When the House Judiciary Committee began debate on the chairman’s mark on March 2, it was immediately evident the plan would meet opposition from both left and right. Senators Patrick Leahy (D-Vt.) and Russ Feingold (D-Wis.) spoke out in the committee against the document’s repressive and anti-labor dimensions, while Senators Edward Kennedy (D-Mass.) and John McCain (R-Ariz.) did so in other settings, including meetings and rallies where they continued to promote their “Secure America” bill as being more generous and immigrant friendly.
The Judiciary Committee will debate the issue for several consecutive Thursdays. It is highly probable that both senators who consider the chairman’s mark to be too liberal, such as Sen. Chuck Grassley (R-Iowa.), and those who consider it too conservative (most Democrats) will start offering amendments to push it to the right or left. Sen. Bill Frist (R-Tenn.) has stated that if the end product is too liberal for his tastes, he might introduce a more repressive bill directly to the floor, hoping to get something passed by March 27.

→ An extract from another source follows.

When the reaction O-[C4H12NSi]* + HfCp(OMe)3 → O-Hf(C5H5)(OMe)2* + [C4H12NSi]OMe (HfCp(OMe)3 = (cyclopentadienyl)trimethoxohafnium) at a full inhibitor layer of bis(dimethylamino)dimethylsilane (bound by SiMe2(NMe2)2 + H* → SiC4H12N* + C2H7N; 2.1 per nm²) on OH-terminated amorphous SiO2 (4.1 OH nm⁻²) (cell footprint 1.45 nm², gas pressure set to 10 Pa) is calculated with transition-state theory on ωB97M-V//r2SCAN+rVV10 (remark: not checked against measurements; an unconfirmed saddle; one patch of a glass that a learned potential made; the slab has a lower form; with estimated vibrations), the log10 of the rate constant from the adsorbed state in s⁻¹ at 250 °C is -5.9. When the reaction N-H* + HfCp2Cl2 → N-Hf(C5H5)2Cl* + HCl (HfCp2Cl2 = dichlorobis(cyclopentadienyl)hafnium) at a full inhibitor layer of acetic acid (bound by AcOH + NH2* → C2H3O2* + NH3; 4.3 per nm²) on amorphous Si3N4 with surface densities of 4.3 NH2 and 4.3 NH per nm² (cell footprint 1.16 nm², gas pressure set to 10 Pa) is calculated with transition-state theory on HSE06-D3(BJ)//r2SCAN+rVV10 (remark: not checked against measurements; a higher saddle may lie on the way; a spectator ligand has slipped on or left its metal; its edge-sharing tetrahedra may be unusually reactive; one patch of a glass that a learned potential made; the slab has a lower form; with estimated vibrations), the log10 of the rate constant from the adsorbed state in s⁻¹ at 250 °C is -24.7.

One problem for defenders of immigrant rights has been the lack of unity up to now among pro-immigrant forces. While several unions, notably SEIU and Unite Here, and most immigrant rights organizations have supported the McCain-Kennedy Bill, others —including the AFL-CIO, importantly — have not. Some unions, such as the Laborers’ International, support parts of McCain-Kennedy but balk at the guest worker component. The Congressional Black Caucus largely supports a different bill sponsored by Rep. Sheila Jackson-Lee (D-Texas).
But by tilting his chairman’s mark so far in the anti-immigrant direction, chairman Specter has drawn a clear line in the sand, against which all these forces can unite.
Key elements for such unity can be:
• Legalization to permanent resident (not temporary or conditional) status, with access to citizenship, for all undocumented immigrants.
• Roll back the policies of repression against immigrants that have accumulated since 1996, with no new repression or erosion of their civil and labor rights.
• No guest worker program. But if one is imposed, limit it as much as possible and include maximum guarantees of full rights for these workers, including the right to join a union and go on strike without risking deportation.
Already across the country, immigrant communities and their labor and civil rights allies — plus organizations such as the ACLU, the Conference of Catholic Bishops, the American Bar Association and both the AFL-CIO and the Change to Win Coalition — have mobilized to stop HR 4437, the Sensenbrenner bill. This united, broad fight against HR 4437 can be extended to a fight against the anti-immigrant and anti-worker aspects of the Specter mark as well, irrespective of differences over McCain-Kennedy and other matters. All democratically minded people in the United States should consider this a priority struggle, and communicate the above demands to their senators and congresspersons as soon and as forcefully as possible.